We deploy mostly Seagate Enterprise drives but we have used WD RE drives in the past.
Duncan,
In RAID, I assume? The thing about ever-larger drives in RAID Arrays is that you have to be careful how many bits are in each RAID Group. 1TB is 8x10-12th bits (1x10-12th bytes) so 6TB is 4.8x10-13th bits. A 10x6TB drive Array would have 4.8x10-14th bits.
That's getting scarily close to, or exceeding, typical claimed drive bit error rate of 1 in 10-14th to 1 in 10-15th. Essentially, larger RAID groups of larger drives almost guarantee failures. Granted, smaller RAID Groups, better drives like SAS (that can have claimed error rates up to 10-17th) and newer storage technologies help alleviate the potential problem but the first option (smaller RAID Groups) is expensive and wasteful and the third option is not "tried and true" for Surveillance storage as of yet.
I specified no larger than 3TB drives and no larger than 10+2 RAID6 storage in our recent system replacement and am happy with the results: only one drive has failed in the nearly a year since the system was deployed.
Carl,
I get what your saying but we don't deploy RAID anymore. Your arrays are quite large which make rebuild time extremly dificult to acomplish with larger drives. When we deployed RAID 5 we never went past 3+1 or 4+1. If you want a better option I would sugest looking at RAID 10 it has much better redundancy then RAID 5 or 6, rebuilds are quicker and there is less chance for rebuild failure.
We have some older system with RAID 5 and 4TB drives in them and have had no issues rebuilding the arrays.
So far in the last year we have had one hard drive failure out of 92 Hard Drives and 192TB of total storage. I find it hard to justify all the extra cost for raid with such low failure rates. If we have a major incident we would pull the footage imediatly anyways.
RAID10 was not a cost-effective option for our 700TB system. There are newer technologies I've been keeping an eye on but like I said, I'm not certain they are ready for our write-intensive use. Check out some of the white papers available on "Distributed RAID".
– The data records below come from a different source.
Compound & Space group & Case & Theory & Remark & Result & measured \\
\hline
Al2LaO6Y & R32 & -3% equibiaxial strain in (10-10) & GGA-PBEsol & doubtful: the cells may differ in a second way, such as a distortion that only some of them made, so their differences needn't come from the stated change & hole effective mass (harmonic mean over directions) 0.946 m_0; total energy per atom referenced to zero strain 24.83 meV/atom & - \\
CoIr & Pm & -3% equibiaxial strain in (010) & optB88-vdW & - & N(E) within ~0.2 eV of EF 1.305 states/eV per atom; near-EF spin polarization -11.07 %; maximum atom-resolved spin moment 1.443 μB & - \\
GePbTe2Tl2 & - & nanosheet, uniaxially strained by +2.4% along a shortest lattice vector, transverse dimensions unchanged & GGA-PBEsol & - & computed energy band gap 0.00 eV & - \\
Sn3S2Se4 & - & sheet, +1.6% biaxial strain in its plane & optB88-vdW & doubtful & ionisation energy 6.35 eV & - \\
ScGe2SbTe5 & P3m1 & +1.5% biaxial strain in the (0001) plane, other dimensions held & rev-vdW-DF2 & - & hole effective mass (harmonic mean over directions) 0.165 m_0; total energy per atom referenced to zero strain 3.885 meV/atom; mean in-plane stress (negative in compression) 1.426 GPa & - \\
LiIrSc2 & Fm-3m & - & LDA & - & N(E) within ~0.2 eV of EF 0.623 states/eV per atom; average Fermi velocity 4.062 10⁵ m/s & - \\
OSZr & I-4m2 & - & MACE-MPA-0 (machine-learned potential) & - & lowest q = 0 optical phonon frequency ν_opt (minus sign if imaginary) -315.2 cm-1 & - \\
α-Ge3N4 & - & -0.8% equibiaxial strain in (0001) & r²SCAN & - & static dielectric constant ε0 9.2 & Ge3N4 (phase not stated): static permittivity = 6.5 (film) \\
NbP2Ta & P-6m2 & - & GGA-PBE & without LO-TO splitting & top zone-centre optical mode 393 cm-1 & - \\
Ge2MgY2 & P4/mbm & - & BLYP & - & computed energy band gap 0.00 eV & - \\
Nb3Sn & Pm-3m & -1% equibiaxial strain in (111) & r²SCAN & - & N(E) within ~0.2 eV of EF 0.932 states/eV per atom; total energy per atom referenced to zero strain 3.845 meV/atom; mean in-plane stress (negative in compression) -3.089 GPa & - \\
GeHf2O8Sn & P2 & - & revTPSS & doubtful & hole effective mass (harmonic mean over directions) 3.345 m_0 & - \\
Ag3Br2I & P-3m1 & - & r²SCAN & - & lowest q = 0 optical phonon frequency ν_opt (minus sign if imaginary) 32.31 cm-1; mean electronic dielectric constant ε∞ 5.688 & - \\
Pb4SSeTe2 & Pmm2 & +1.6% equibiaxial strain in (001) & GFN1-xTB (tight binding) & - & total energy per atom referenced to zero strain 6.370 meV/atom; mean in-plane stress (negative in compression) 2.266 GPa & - \\
Al3As2P & Imm2 & - & GGA-PBE & - & vL (polycrystal) 6.330 km s⁻¹; transverse sound velocity vt of the polycrystalline aggregate 3.621 km s⁻¹; Debye temperature ΘD from the average sound velocity 423.3 K & - \\
θ-NTa & P-6m2 & -1.2% equibiaxial strain in (0001) & MACE-MPA-0 (machine-learned potential) & - & average volume per atom 10.7 Å^3/atom & unstrained NTa (P-6m2): volume = 10.78 Å³/atom (diffraction) \\
In2GaS3 & Immm & - & LAK & doubtful: it includes the strain energy of another functional's geometry & formation energy per atom -0.53 eV per atom & - \\
GeO4Si & P21/c & +1% [001] uniaxial strain & GGA-PBE & - & hole effective mass (harmonic mean over directions) 1.344 m_0; total energy per atom referenced to zero strain 0.741 meV/atom; applied uniaxial stress (σ > 0 for tension) 3.008 GPa & - \\
H4Li4Ti & I4/m & - & GGA-PBEsol & - & formation energy per atom -0.20 eV per atom & - \\
Nb4P7Ta3 & C2/m & - & GGA-PBE & - & N(E) within ~0.4 eV of EF 0.490 states/eV per atom & - \\
21R-CSi & - & -3% [1-100] uniaxial strain & GGA-PBEsol & - & a 3.018 Å; cell parameter along the c axis 53.01 Å; ρ 3.283 g/cm^3; average nearest-neighbor distance 1.859 Å; shortest Si–neighbor distance in the first coordination shell 1.858 Å; distance from Si to its farthest first-shell neighbor 1.891 Å & unstrained CSi (21R, R3m): a = 3.08, c = 52.89 Å; unstrained CSi (α (hexagonal), P63mc): density = 3.211 g/cm³ \\
hexagonal close-packed Tm & - & - & GGA-PBEsol & - & average volume per atom 30.9 Å^3/atom & volume = 30.27 Å³/atom (diffraction) \\
AlGa2InO6 & R3 & +1.5% equibiaxial strain in (0001) & HSE06@PBE & - & computed direct gap Eg,dir 3.863 eV & - \\
CoFeNi2 & P-3m1 & - & EAM (force field) & - & bulk modulus B0 163 GPa & - \\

Basically, up-and-coming storage technology owes a nod to Pivot3, although from what I've heard, their basic idea is/was sound but their implementation left something to be desired.
We typically have 4/5/6 TB drives in use these days. There is still a cost premium with the 5 and 6 TB drives but that is coming down quickly. Right now the 4TB is a sweet spot from a cost basis so most of our standard builds start with this drive and we bump it higher to save on avoiding the need for extra systems.
We use HP disk shelves and the 2TB density for raid is the cost/size sweet spot right now.
With 35 votes so far, 2TB has the most votes but 3TB and 4Tb combined have almost 50% of responses.
With 57 votes now, 3TB and 4TB have inched up and now are a majority of votes. So 2TB to 3TB seems the most common overall.
Wonder what kind of crimp, if any, this might be having on drive and storage array manufacturer sales with drive storage getting so much bigger, meaning less drives needed. We've been seeing a slight trend down in the number of drives needed and the number and size of arrays needed for proposals. With no one really clamoring for 4K anytime soon, it seems like it will continue.